Science writer Jim Baggott , author of The Quantum Story (which I just read) and new title Quantum Space (Oxford Univ. Press, 2019), continues to ask tough questions about the nature of the universe, what space is actually composed of, and the existence of time itself.

“Loop Quantum Gravity,” a new contender for the “Theory of Everything” physicists have long sought, zeroes in on the very fabric of spacetime rather than the pursuit of relationships among particles or strings. It deals with the possibility that time may not exist, a conundrum addressed by physicists as “the problem of time.”

LQG suggests that the ultimate essence of space actually is comprised of little loops of gravitational force. Yet Baggott points out that, in following such a formulation to its logical conclusion, “time gets lost in the equations”—as various theories vie to uncover what we know about the universe.

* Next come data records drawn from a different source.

PET-OMAD-S (machine-learned potential) gives Ag<sub>6</sub>MgCl<sub>8</sub> (Fm-3m, #225) (+1.6% biaxial strain in the (110) plane) a ΔE vs. the undeformed cell of 1.373 meV/atom and a mean in-plane stress (negative in compression) of 0.648 GPa.
MACE-MPA-0 (machine-learned potential) predicts that Ni<sub>3</sub>CoSi<sub>8</sub> (Pmmm, #47) (+3.6% uniaxial strain along [001], other dimensions held) has a ΔE vs. the undeformed cell of 12.65 meV/atom and a longitudinal stress in uniaxial tension (+) or compression (−) of 8.031 GPa.
DFT (PBEsol) gives TiO<sub>2</sub> (titanium dioxide) (Fd-3m, #227) (-1.5% biaxial strain in the (110) plane) a ΔE vs. the undeformed cell of 3.197 meV/atom and a mean in-plane stress (negative in compression) of -1.306 GPa.
SevenNet-l3i5 (machine-learned potential) gives Ni<sub>3</sub>PtSi<sub>4</sub> (Pmc2<sub>1</sub>, #26) (-1% uniaxial strain along [100]) a ΔE vs. the undeformed cell of 0.315 meV/atom and a longitudinal stress in uniaxial tension (+) or compression (−) of -0.773 GPa.
PET-MAD-S 1.6 (machine-learned potential) predicts that WTaN<sub>2</sub> (P-6m2, #187) (-2.25% biaxial strain in the (10-10) plane, other dimensions held) has a ΔE vs. the undeformed cell of 24.99 meV/atom and a mean in-plane stress (negative in compression) of -18.05 GPa.
PBE+D3(BJ) predicts that Ti<sub>2</sub>SiTe<sub>6</sub> (C2/m, #12) (+1% biaxial strain in the (001) plane) (remark: doubtful) has a ΔE vs. the undeformed cell of 1.620 meV/atom.
MACE-MPA-0 (machine-learned potential) predicts that SnPt<sub>2</sub>Li (P6<sub>3</sub>/mmc, #194) (+1.5% biaxial strain in the (0001) plane) has a ΔE vs. the undeformed cell of 4.948 meV/atom and a mean in-plane stress (negative in compression) of 2.910 GPa.
r2SCAN meta-GGA predicts that ZnTe (zinc telluride) (P6<sub>4</sub>22, #181) (+0.75% biaxial strain in the (0001) plane) has a ΔE vs. the undeformed cell of 0.585 meV/atom and a mean in-plane stress (negative in compression) of 0.689 GPa.
MACE-MPA-0 (machine-learned potential) predicts that GeSi3 (Cmcm) (+4.5% uniaxial strain along [001]) has a ΔE vs. the undeformed cell of 15.18 meV/atom and a longitudinal stress in uniaxial tension (+) or compression (−) of 5.008 GPa.
MACE-MPA-0 (machine-learned potential) predicts that MoW<sub>2</sub>O<sub>9</sub> (Cmmm, #65) (+2.25% shear strain between [100] and [010]) has a ΔE vs. the undeformed cell of 5.387 meV/atom and a τ<sub>shear</sub> of 5.358 GPa.
DFT (PBE) predicts that GaInCu<sub>2</sub>Se<sub>4</sub> (I-42m, #121) (+2.25% uniaxial strain along [001], other dimensions held) has a ΔE vs. the undeformed cell of 2.626 meV/atom and a longitudinal stress in uniaxial tension (+) or compression (−) of 1.666 GPa.
DFT (PBE) gives ZnBeS<sub>2</sub> (P3m1, #156) (-1.5% biaxial strain in the (0001) plane) a ΔE vs. the undeformed cell of 4.394 meV/atom and a mean in-plane stress (negative in compression) of -2.631 GPa.
MACE-MPA-0 (machine-learned potential) predicts that Co<sub>2</sub>Fe<sub>2</sub>Mn (Fmmm, #69) (+0.75% biaxial strain in the (001) plane) (remark: doubtful: it relaxed to a cell whose proportions differ from the given one's by over 8%) has a ΔE vs. the undeformed cell of 0.941 meV/atom and a mean in-plane stress (negative in compression) of 1.734 GPa.
GFN1-xTB (tight binding) predicts that nevskite (bismuth monoselenide) (-1% biaxial strain in the (0001) plane) has a ΔE vs. the undeformed cell of 1.262 meV/atom and a mean in-plane stress (negative in compression) of -0.744 GPa.
PET-OMAD-S (machine-learned potential) gives L12 Pd3Au (Pm-3m) (+2% biaxial strain in the (110) plane, other dimensions held) a ΔE vs. the undeformed cell of 13.74 meV/atom and a mean in-plane stress (negative in compression) of 7.173 GPa.
r2SCAN meta-GGA gives AlScLa<sub>2</sub>O<sub>6</sub> (I4/m, #87) (+2% biaxial strain in the (001) plane) a ΔE vs. the undeformed cell of 8.871 meV/atom and a mean in-plane stress (negative in compression) of 5.947 GPa.
PET-MAD-S 1.6 (machine-learned potential) predicts that cubic scandium nitride (+1% biaxial strain in the (111) plane) has a ΔE vs. the undeformed cell of 3.247 meV/atom and a mean in-plane stress (negative in compression) of 4.598 GPa.
PET-OMat-S (machine-learned potential) gives GaB<sub>5</sub>N<sub>5</sub>P (P3m1, #156) (-1.2% biaxial strain in the (0001) plane) a ΔE vs. the undeformed cell of 3.796 meV/atom and a mean in-plane stress (negative in compression) of -6.640 GPa.
DFT (PBE) gives CaSrF<sub>4</sub> (R-3m, #166) (+1.5% biaxial strain in the (0001) plane) a ΔE vs. the undeformed cell of 2.193 meV/atom and a mean in-plane stress (negative in compression) of 1.578 GPa.
PET-OMAD-S (machine-learned potential) gives an isolated sheet of Sb<sub>2</sub>TaNbS<sub>8</sub> (+0.5% biaxial strain in its plane) a ΔE vs. the undeformed cell of 0.453 meV/atom and an avg. in-plane σ<sub>2D</sub> (tension > 0) of 0.374 N/m.
MACE-MPA-0 (machine-learned potential) predicts that Y<sub>2</sub>PCl<sub>3</sub> (P4/mmm, #123) (-1.5% biaxial strain in the (100) plane) has a ΔE vs. the undeformed cell of 5.962 meV/atom and a mean in-plane stress (negative in compression) of -2.425 GPa.
DFT (PBEsol) gives ilmenite NaSbO3 (R-3) (+0.5% biaxial strain in the (0001) plane) a ΔE vs. the undeformed cell of 0.484 meV/atom and a mean in-plane stress (negative in compression) of 1.404 GPa.
CHGNet 0.3.0 (machine-learned potential) predicts that LuNi<sub>2</sub>B<sub>2</sub>C (lutetium nickel borocarbide) (I4/mmm, #139) (-1.5% biaxial strain in the (001) plane) has a ΔE vs. the undeformed cell of 3.216 meV/atom and a mean in-plane stress (negative in compression) of -2.948 GPa.
r2SCAN meta-GGA gives CdCu3O4 (Pm) (+2.4% biaxial strain in the (001) plane) (remark: doubtful: it includes the strain energy of another functional's geometry) a ΔE vs. the undeformed cell of 3.273 meV/atom.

“[Time] has to be reinstated, in effect, as a juxtaposition of different spatial states, i. e., different geometries. So, as the geometry changes, it creates the impression, or illusion, of time,” Baggott concludes.

Does this bring us any closer, perhaps, to a stab at understanding eternity—a “glimpse” of how all persons and events could be equally present in God’s sight? Of a God who is the unchanging center of the shifting universe?

Certainly it brings to mind the words of Hebrews 4:13 that nothing in all creation is hidden from God’s sight—as well as these lines of Walter Chalmers Smith’s famous hymn:

Immortal, invisible, God only wise,
In light inaccessible hid from our eyes,
Most blessèd, most glorious, the Ancient of Days,
Almighty, victorious, thy great Name we praise.

In worship, the questions and the pondering cease for what we, who still feel as though we dwell in time, would call a “moment.”